Bradwell flying Sunday 28 May

Bradwell flying Sunday 28 May


Whilst at the committee meeting at the gliding club on Sunday evening we were approached by one of the senior insrtuctors at the DLGC to complain about what he saw as a shocking display of airmanship by paraglider pilots on that day.


It was not the all too common complaint about pg pilots interfering with the winch operations or obstructing the landing approach which is covered by the notices displayed on the hill but rather an unusual problem caused perhaps by ignorance, and by the unusual conditions of the day.


Usually when pgs are soaring the ridge and finding bits of lift we are only a couple of hundred feet above the edge and when thermals begin to kick in we circle up to base and spread out so that there is plenty of space. Sailplanes can thus normally launch  and release at their usual height of 800 to 100 feet above the edge (2000-2200 ft asl) and have clear air to carry out their sport and the exercises that they are working on. They can soar the ridge and seek lift at around that height and plan and carry out their circuits with minimal interference from pgs.


On Sunday however it appears that patches of lift were enabling pgs to attain and maintain just about that height so that even a few would have created issues for sailplane pilots. However it seems that there were more than a few, almost stationary at this critical height, above the gliding club end of the ridge (Durham edge) for some extended periods. This meant that the pilots in sailplanes, often trainees, could not soar the ridge and find time and space to plan or execute their circuits safely and so were struggling to carry out their sport without endangering themselves and us!


It was pointed out again that sailplanes have no choice about where they take off and land and if we do not give them space to operate disaster will ensue at some point.
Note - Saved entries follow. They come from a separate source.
DFT results

- breakdown of SiH3CH3 already adsorbed on molybdenum (110) into CH3* and SiH3*: rev-vdW-DF2 (remark: not checked against measurements) ΔE_rxn (species adsorbed separately) -0.55 eV
- bond scission of adsorbed CH3OH that gives CH3O* and H* on ruthenium (0001): r²SCAN+rVV10//rev-vdW-DF2 (remark: not checked against measurements) ΔE_rxn (species adsorbed separately) -0.77 eV
- the reaction cyclo[CH(SiCl3)CHCHCHCH]* → cyclo[CH(SiCl2)CHCHCHCH]* + Cl* on Si-terminated CoSi2(111): RPBE//rev-vdW-DF2 (remark: not checked against measurements) ΔE_rxn (species adsorbed separately) 0.01 eV
- dried a-SiO2 with strained, exposed Si sites and 1.4 free OH/nm², reaction BCl3 → BCl2* + Cl* (opening one of the surface's Si-O bonds), 1.45 nm² supercell: optB88-vdW//r²SCAN+rVV10 (remark: not checked against measurements; one patch of a glass that a learned potential made; the slab has a lower form) final-state energy with products adsorbed, relative to reactants at infinite separation -1.84 eV
- dissociation of adsorbed Si2H6 into adsorbed SiH3SiH2 and an adsorbed H atom on Si-terminated MnP-type RhSi(011) (axes b < a < c): optB88-vdW//rev-vdW-DF2 (remark: not checked against measurements; an adsorbate has partly split) ΔE_rxn (species adsorbed separately) -1.08 eV
- Rh(CH2CHCH2)2* + H* → Rh(CH2CHCH2)* + CH3CHCH2* on RhAl(110) (Al/Rh termination): rev-vdW-DF2 (remark: this method puts whole depositions too far uphill) ΔE_rxn (species adsorbed separately) 0.21 eV
- Cu native-oxide surrogate, Cu2O(100) with 5.6 bridging OH per square nanometer, reaction O-[C3H9Si]* + HfCl4 → O-HfCl3* + [C3H9Si]Cl at a full inhibitor layer of (dimethylamino)trimethylsilane (bound by SiMe3(NMe2) + H* → SiC3H9* + C2H7N; 2.8 per nm²), 1.43 nm² supercell: optB88-vdW//r²SCAN+rVV10 (remark: not checked against measurements; other bonds change too) final-state energy with products adsorbed, relative to reactants at infinite separation 1.14 eV, energy of the separated products relative to the separated reactants -0.29 eV
- SiCl3CH3* → CH3* + SiCl3* on the Si-terminated (10-11) surface of hexagonal MoSi2: optB88-vdW//rev-vdW-DF2 (remark: not checked against measurements) ΔE_rxn (species adsorbed separately) -0.19 eV
- bond scission of adsorbed HN(CH3)2 that gives N(CH3)2* and H* on rhodium (111): optB88-vdW//rev-vdW-DF2 (remark: not checked against measurements) ΔE_rxn (species adsorbed separately) 0.21 eV
- reaction Ni(tmeda)Cl* → Ni(tmeda)* + Cl* on Si-terminated NiSi2(111), tmeda: tetramethylethylenediamine: rev-vdW-DF2 (remark: this method puts whole depositions too far uphill) ΔE_rxn (species adsorbed separately) -0.47 eV
- the reaction AlH2(N(CH3)2)* → AlH2* + N(CH3)2* on W(110): optB88-vdW//rev-vdW-DF2 (remark: this method puts whole depositions too far uphill) ΔE_rxn (species adsorbed separately) 0.00 eV
- the reaction MoNBr* → MoN* + Br* on Mo/N-terminated β-Mo2N(001): RPBE//rev-vdW-DF2 (remark: this method puts whole depositions too far uphill) ΔE_rxn (species adsorbed separately) 0.73 eV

They would like us to stay clear of Durham edge altogether but are realistic enough to know that this is a big ask in some conditions and that if we understand their problems and practices we can fly with little interference in one another’s activities.
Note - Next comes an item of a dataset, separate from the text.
Computed values

perovskite CaTiO<sub>3</sub> with 1 Ca replaced by La and 1 Ti by Ga in a supercell of 8 formula units (one quasi-random cell, stress-free, space group P1) was studied in r2SCAN+rVV10 (remark: not checked against measurements), where its effective coordination number (ECN) of lanthanum equals 8.4, its maximum displacement of lanthanum atoms from their ideal sites equals 0.15 Å, its average bond length d<sub>av</sub> of Ti equals 1.951 Å, its length of the shortest bond to any titanium atom equals 1.896 Å, its effective coordination number (ECN) of titanium equals 5.9 and its maximum displacement of titanium atoms from their ideal sites equals 0.07 Å. Within r2SCAN+rVV10, polar orthorhombic (Pca21) ZrO2 with La on 6.25% of the cation sites, Gd on 6.25% of the cation sites and compensating vacancies on 3.12% of the O sites (stress-free, one quasi-random Zr28La2Gd2O62 cell) (remark: the polar phase is strongly distorted) is found to have an effective CN of La of 6.9, an average first-shell bond length of La of 2.416 Å, an effective CN of Zr of 6.5, an average first-shell bond length of Zr of 2.141 Å, an effective CN of Gd of 7.0 and an average first-shell bond length of Gd of 2.330 Å. Within r2SCAN+rVV10, tetragonal (P42/nmc) HfO2 with La on 12.5% of the cation sites and compensating vacancies on 3.12% of the O sites (clamped to the polar phase's (001) plane at -2% biaxial strain, in its own lowest orientation, one quasi-random Hf28La4O62 cell) (remark: the tetragonal cell is distorted, and is tetragonal only on average) is found to have an effective CN of La of 7.5, an average first-shell bond length of La of 2.427 Å, an effective CN of Hf of 6.6, an average first-shell bond length of Hf of 2.129 Å, an effective CN of O of 3.3 and an average first-shell bond length of O of 2.144 Å. monoclinic P21/c Hf<sub>0.5</sub>Zr<sub>0.5</sub>O<sub>2</sub> with 12.5% cation-site La doping and 3.12% of O sites vacant for charge compensation (stress-free, one quasi-random Hf14Zr14La4O62 cell) was studied in r2SCAN+rVV10, where its effective CN of La equals 6.6, its average first-shell bond length of La equals 2.395 Å, its effective CN of Hf equals 6.4, its average first-shell bond length of Hf equals 2.123 Å, its effective CN of Zr equals 6.5 and its average first-shell bond length of Zr equals 2.140 Å. antipolar orthorhombic (Pbca) ZrO2 with La on 6.25% of the cation sites and compensating vacancies on 1.56% of the O sites, with the dopants filling adjacent cation planes in turn, normal to the polar phase's c axis (stress-free, Zr30La2O63 cell) was studied in r2SCAN+rVV10, where its effective CN of La equals 6.1, its average first-shell bond length of La equals 2.365 Å, its effective CN of Zr equals 6.8, its average first-shell bond length of Zr equals 2.150 Å, its effective CN of O equals 3.4 and its average first-shell bond length of O equals 2.154 Å. Within r2SCAN+rVV10, HfO<sub>2</sub> in the monoclinic P21/c phase with cation-site fractions of 6.25% La and 6.25% Al and a compensating O-site vacancy fraction of 3.12% (stress-free, one quasi-random Hf28La2Al2O62 cell) is found to have an effective CN of La of 6.9, an average first-shell bond length of La of 2.398 Å, an effective CN of Hf of 6.5, an average first-shell bond length of Hf of 2.121 Å, an effective CN of Al of 4.6 and an average first-shell bond length of Al of 1.893 Å. Within r2SCAN+rVV10, Hf<sub>0.5</sub>Zr<sub>0.5</sub>O<sub>2</sub> in the centrosymmetric orthorhombic Pbcn structure with lanthanum substituting for 6.25% of the cations and fluorine for 3.12% of the anions (stress-free, one quasi-random Hf15Zr15La2O62F2 cell) is found to have an effective CN of La of 6.2, an average first-shell bond length of La of 2.374 Å, an effective CN of Hf of 5.8, an average first-shell bond length of Hf of 2.084 Å, an effective CN of Zr of 5.7 and an average first-shell bond length of Zr of 2.093 Å. polar orthorhombic (Pca21) Hf0.5Zr0.5O2 with La on 6.25% of the cation sites and compensating vacancies on 1.56% of the O sites (clamped to the polar phase's (111) plane at +2% biaxial strain, in its own lowest orientation, one quasi-random Hf15Zr15La2O63 cell) was studied in r2SCAN+rVV10, where its effective CN of La equals 6.6, its average first-shell bond length of La equals 2.411 Å, its effective CN of Hf equals 6.6, its average first-shell bond length of Hf equals 2.142 Å, its effective CN of Zr equals 6.4 and its average first-shell bond length of Zr equals 2.148 Å. Within r2SCAN+rVV10, monoclinic (P21/c) HfO2 with La on 6.25% of the cation sites and compensating vacancies on 1.56% of the O sites (clamped to the polar phase's (001) plane at -1% biaxial strain, in its own lowest orientation, one quasi-random Hf30La2O63 cell) is found to have an effective CN of La of 6.0, an average first-shell bond length of La of 2.349 Å, an effective CN of Hf of 6.6, an average first-shell bond length of Hf of 2.117 Å, an effective CN of O of 3.3 and an average first-shell bond length of O of 2.122 Å. Within r2SCAN+rVV10, t-HfO<sub>2</sub> (space group P42/nmc) co-doped with 12.5% La and 6.25% Ce on cation sites plus 3.12% compensating V_O per O site (stress-free, one quasi-random Hf26La4Ce2O62 cell) (remark: the tetragonal cell is distorted, and is tetragonal only on average) is found to have an effective CN of La of 7.3, an average first-shell bond length of La of 2.431 Å, an effective CN of Hf of 6.6, an average first-shell bond length of Hf of 2.135 Å, an effective CN of Ce of 7.1 and an average first-shell bond length of Ce of 2.320 Å.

So if you really must go to that end of the ridge…please…


  • Do so only in small numbers and try not to cluster together particularly in front of the winch or above the ridge.
  • Push out from the ridge as much as possible.
  • Don’t hang about in the gulley between Bradwell edge and Durham edge (landing approach)
  • Don’t circle back over the gliding club field below 3200 asl.
  • Be aware of the issues above at around the height that the winch is releasing.